Ive been on this site for awhile; 6 years! Something; 5 years?; I remember when I first Got here!, I would read posts and blogs of regulars that came round! I noticed something about some of them! they were in great pain and anguish and looking for answers! They had friends and people that cared; but they were not involved in the thick of the recovery process they needed! and year after years I would here the insecurity and pain poor out!
Now, as I get over allot of my pain and heal; Im slowly working my way back!
Working my way back;
I started out with a middle class identity! However, it was false! the criminal minded evil people I lived with " set me up"! They set up all the children on a false sense of security; this was done on purpose! each child was fooled into believing they would have a normal life! Each child led on! the father of the house hold would play a role as if a normal working father that would spend time with the children because he loved them! in reality, he was literally playing out a movie fantasy father role for his own kicks! their was no remorse or conscious in this monsters! it was all a thrill game! Nothing new here! one can google plenty of vids with child abusers such has this in documentary format!
My mother owned the house! When my father left! my mother was now free to go! her role as mother was over! she packed her bags, sold the house and left! If I had not attempted to find her through the years! I would have never seen her again! I was being used from the ages of 0to 7-9! I was exploited then thrown away!
When recontacting my mother; she acted like she had never met me or ever knew me!
After years of a torn to pieces life! I now have a real understanding; and a complete understanding of what happened! Ive accepted my evidence; the evidence of my story and situation! and am now really to return to the land of the living! So, the trek heads back to civilization!
Note;- the 12 step system saved my life! No one can interrupt me, no matter what I say, or how I say it! no censorship of my material! I get to speak my own story; no cross talk! and this is the most important long term aspect of my recovery process!

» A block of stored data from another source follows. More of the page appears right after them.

Relaxed structures from a DFT study of these cases:
- N on O's site with added H near the interface of amorphous Al2O3 on bixbyite In2O3(001)
- N on O's site near the interface of amorphous Al2O3 on bixbyite In2O3(001)

They can include metastable forms and reference structures, such as a clean host or a free molecule. Learned potentials proposed many of the starting structures, and made any amorphous part.

A periodic cell (Al44In48NO137, net moment 1 μB), relaxed in HSE06:
230
Lattice="10.1571 0 0 0 10.1571 0 0 0 26.5713" pbc="T T T"
O 6.49 3.959 0.187
O 1.944 4.484 0.181
O 3.865 9.434 0.34
In 2.66 7.732 0.921
In 0.101 4.931 1.025
In 7.878 2.658 1.14
In 7.608 7.723 1.135
In 0.212 9.803 1.081
In 5.271 0.539 1.249
In 2.716 2.797 1.199
In 5.327 5.395 1.215
O 9.312 1.214 2.105
O 1.192 6.403 2.122
O 6.314 9.07 2.117
O 4.189 4.02 2.244
O 3.999 6.765 2.295
O 1.716 9.131 2.409
O 3.651 1.325 2.532
O 8.769 4.121 2.463
O 6.778 6.311 2.494
O 9.072 8.633 2.465
O 6.492 1.698 2.63
O 1.387 3.612 2.66
In 7.826 0.103 3.322
In 2.653 5.226 3.306
In 0.489 7.734 3.639
In 5.514 7.748 3.634
In 9.99 2.665 3.672
In 4.911 2.655 3.756
In 2.663 0.136 3.978
In 7.809 5.216 4.019
O 4.007 8.696 4.742
O 1.355 1.694 4.833
O 6.448 3.676 4.794
O 9.114 6.795 4.796
O 6.788 9.178 4.84
O 8.753 1.26 4.857
O 3.682 4.139 4.932
O 1.73 6.335 4.87
O 9.194 4.023 5.236
O 6.343 6.446 5.191
O 1.254 9.097 5.197
O 4.095 1.306 5.252
In 0.151 0.485 6.215
In 2.675 2.684 6.232
In 7.771 2.686 6.207
In 5.258 4.938 6.175
In 0.145 5.57 6.218
In 2.673 7.758 6.202
In 7.761 7.78 6.193
In 5.228 9.953 6.194
O 6.354 1.345 7.16
O 1.203 4.032 7.207
O 4.116 6.407 7.18
O 9.182 9.111 7.168
O 6.759 4.146 7.521
O 8.725 6.36 7.547
O 3.639 9.183 7.534
O 1.687 1.253 7.588
O 9.1 1.723 7.629
O 1.339 6.808 7.638
O 6.405 8.739 7.607
N 3.924 3.574 7.803
In 7.749 0.16 8.387
In 2.656 5.24 8.452
In 4.856 7.788 8.742
In 0.473 2.699 8.76
In 5.59 2.69 8.785
In 9.947 7.782 8.753
In 2.668 0.16 9.102
In 7.756 5.252 9.081
O 6.406 6.827 9.832
O 6.786 1.287 9.928
O 9.096 3.672 9.864
O 1.318 8.759 9.885
O 8.716 9.214 9.921
O 3.99 1.716 9.955
O 1.673 4.133 10.004
O 3.621 6.403 9.961
O 6.378 4.076 10.303
O 9.184 6.44 10.321
O 4.081 9.152 10.307
O 1.234 1.37 10.351
In 5.182 0.535 11.321
In 2.66 2.692 11.345
In 7.782 2.725 11.278
In 0.127 4.894 11.307
In 5.242 5.616 11.271
In 2.676 7.831 11.298
In 7.718 7.799 11.269
In 0.107 10.005 11.291
O 4.123 4.055 12.167
O 6.284 9.151 12.216
O 9.171 1.385 12.375
O 1.23 6.441 12.354
O 6.41 1.824 12.613
O 8.757 4.132 12.649
O 6.795 6.377 12.6
O 9.087 8.781 12.624
O 4.023 6.888 12.683
O 1.673 9.208 12.651
O 1.361 3.666 12.77
O 3.61 1.332 12.854
In 7.67 0.149 13.413
In 2.733 5.287 13.395
In 4.921 2.765 13.83
In 0.389 7.768 13.787
In 9.989 2.748 13.924
In 5.51 7.762 13.919
In 7.88 5.329 14.156
In 2.545 0.087 14.273
O 3.889 4.318 14.825
O 8.927 6.996 14.871
O 6.977 8.974 14.854
O 4.161 9.093 14.978
O 1.057 1.436 15.093
O 6.727 3.596 15.063
O 8.672 1.139 15.191
O 5.795 1.293 15.18
O 6.13 6.177 15.256
O 2.135 6.294 15.255
O 9.36 4.177 15.358
O 1.102 8.927 15.421
Al 7.255 2.028 15.777
Al 7.987 8.085 15.921
Al 4.766 0.2 16.057
Al 10.136 0.191 16.09
Al 5.997 4.742 16.224
O 3.331 1.201 16.285
Al 3.088 4.969 16.295
O 1.636 3.905 16.443
Al 0.077 4.785 16.747
Al 1.706 7.326 16.667
Al 1.904 2.117 16.754
O 9.125 9.066 16.898
O 4.632 4.098 17.152
O 0.163 6.514 17.23
O 7.041 7.64 17.339
O 7.449 4.888 17.368
O 0.611 1.097 17.538
O 7.322 2.098 17.544
O 5.626 9.983 17.519
O 3.013 6.228 17.606
O 1.431 8.547 17.989
Al 9.831 8.126 18.322
Al 8.002 3.51 18.409
O 9.776 3.97 18.36
Al 7.462 6.32 18.377
O 2.414 2.806 18.516
Al 5.861 8.425 18.472
Al 4.137 3.226 18.593
Al 6.516 0.871 18.703
O 4.175 8.203 18.933
O 5.958 6.511 19.237
Al 0.722 0.704 19.275
Al 3.764 6.407 19.307
Al 2.569 8.745 19.3
O 4.99 1.824 19.378
O 8.775 6.964 19.412
Al 1.08 3.581 19.456
O 6.818 9.43 19.558
O 9.719 9.515 19.605
O 6.899 3.922 19.7
O 4.202 4.583 19.703
O 2.415 0.269 19.775
O 7.689 1.455 20.03
O 2.191 7.25 20.132
O 0.256 2.172 20.19
O 1.808 4.718 20.59
Al 5.897 5.291 20.598
Al 8.212 9.861 20.647
Al 3.925 1.006 20.773
Al 6.482 2.573 20.912
O 4.369 6.35 21.188
Al 8.508 6.821 21.225
O 3.083 2.428 21.519
Al 3.615 4.213 21.474
Al 1.578 6.286 21.471
Al 9.291 2.279 21.622
O 5.538 1.222 21.733
O 7.262 5.714 21.675
O 5.431 3.937 21.778
O 7.851 8.401 21.78
O 3.729 9.49 21.77
O 10.009 6.169 21.941
O 9.149 0.541 22.024
O 7.769 2.98 22.085
Al 3.999 7.728 22.215
O 0.194 3.394 22.552
O 2.364 7.308 22.76
O 1.47 0.936 22.936
Al 1.873 2.809 22.893
O 2.748 4.489 23.018
Al 6.908 4.231 23.079
Al 2.925 10.15 23.191
Al 6.919 8.32 23.34
Al 10.147 0.055 23.399
Al 9.952 4.982 23.356
Al 5.71 1.192 23.479
O 5.212 7.756 23.509
O 0.116 8.548 23.934
O 6.883 10.034 23.985
O 4.09 0.914 24.121
O 8.42 4.713 24.113
O 6.114 5.401 24.148
O 6.153 2.733 24.166
O 7.949 7.413 24.415
O 0.883 5.839 24.491
Al 1.755 7.644 24.49
O 2.51 9.299 24.619
O 1.676 3.011 24.663
O 9.477 1.02 24.783
Al 4.841 6.345 24.912
Al 2.396 4.768 25.019
Al 7.498 5.838 25.213
Al 7.912 0.336 25.385
O 3.146 6.786 25.372
Al 9.455 7.784 25.389
O 4.187 4.589 25.49
Al 0.456 2.188 25.608
Al 5.304 3.222 25.629
Al 3.211 0.428 25.746
O 6.056 6.716 26.28
O 0.887 8.046 26.304
O 8.616 9.14 26.318
O 4.216 1.96 26.436
O 6.929 1.155 26.524
O 8.803 6.338 26.503
O 1.573 1.097 26.556
O 9.573 3.181 26.561

A periodic cell (Al44In48NO137, charge -1), relaxed in HSE06:
230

Returning to the land of the living;
So, Ive been preparing to return to the land of the living! This requires that I forgive all people from the past; especially any false friends I met when young, and brothers or sisters that took advantage of me! I have one brother that was a drug addict that stole all the money for years and years and years and years from the family system at every angle! they allowed it; mother, Grandmother! I saw very little of it! I was swindled out of my inheritance by both my brother and mother! I never saw it coming; I was mentally ill! I just wanted to be loved and a home! and my life back; I wanted to feel like I had a home and a life back and I belonged to someone! These monsters had no conscious! they felt nothing! I fell for it! I signed some papers and lost land that was left to me by my Grandmother! and suddenly this brother and mother stopped calling or contacting! Then I realized what had happened! what happened to me! I was swindled like before; nothing had changed! I had been manipulated and used! I didn't see it coming! I was older when this happened! I tried to come back to these false people, not understanding what or who they were! I found out the hard way what they were!
Im now on my way back to becoming myself again; its hard! no stability from the past! its like I never had a past! it was all a lie! where I lived was a lie! the people I knew as a child were a lie! the neighborhood I came from; no such thing! I did not come from this neighborhood! A house was bought in this neighborhood; the occupants would not live their long! I was one of them; I was being dumped! I had no real address, but never knew it! no one cared about my future; I never knew this; they hid this well! and the other children in this family system went through this before I was born; I was in turn! meaning, it was my turn! I never saw it coming! it was like being ambushed by thieves!
So; here I am now, attempting to get over my pain and insecurity; and its happening; Im trying to remember who I am and get back to that place! get past the trauma in my mind and nervous system!
So, the work is to heal up and come back to being a full person in spite of what I went through! this is possible! Im anxious for this to happen! one must see it in their mind first! and I am! Im beginning to see glimpse of the real me the way I used to be when innocent and young! and I want that person back!
Relationships; who do I date! who do I attract, who do I trust! Im a believer in alining with a higher power; God! and God sifts through the world matching me up with others with the same frequencies! And I await such people into my life! however, I have to be out n about to meet them! so, I wait on God! and I have to walk over and introduce myself to them; shake their hands and talk with them a bit! and Im learning all this! the hardest part is leaving it be! let God bring the right people around if they are suppose to be! its attraction not promotion; they see my value and start showing up!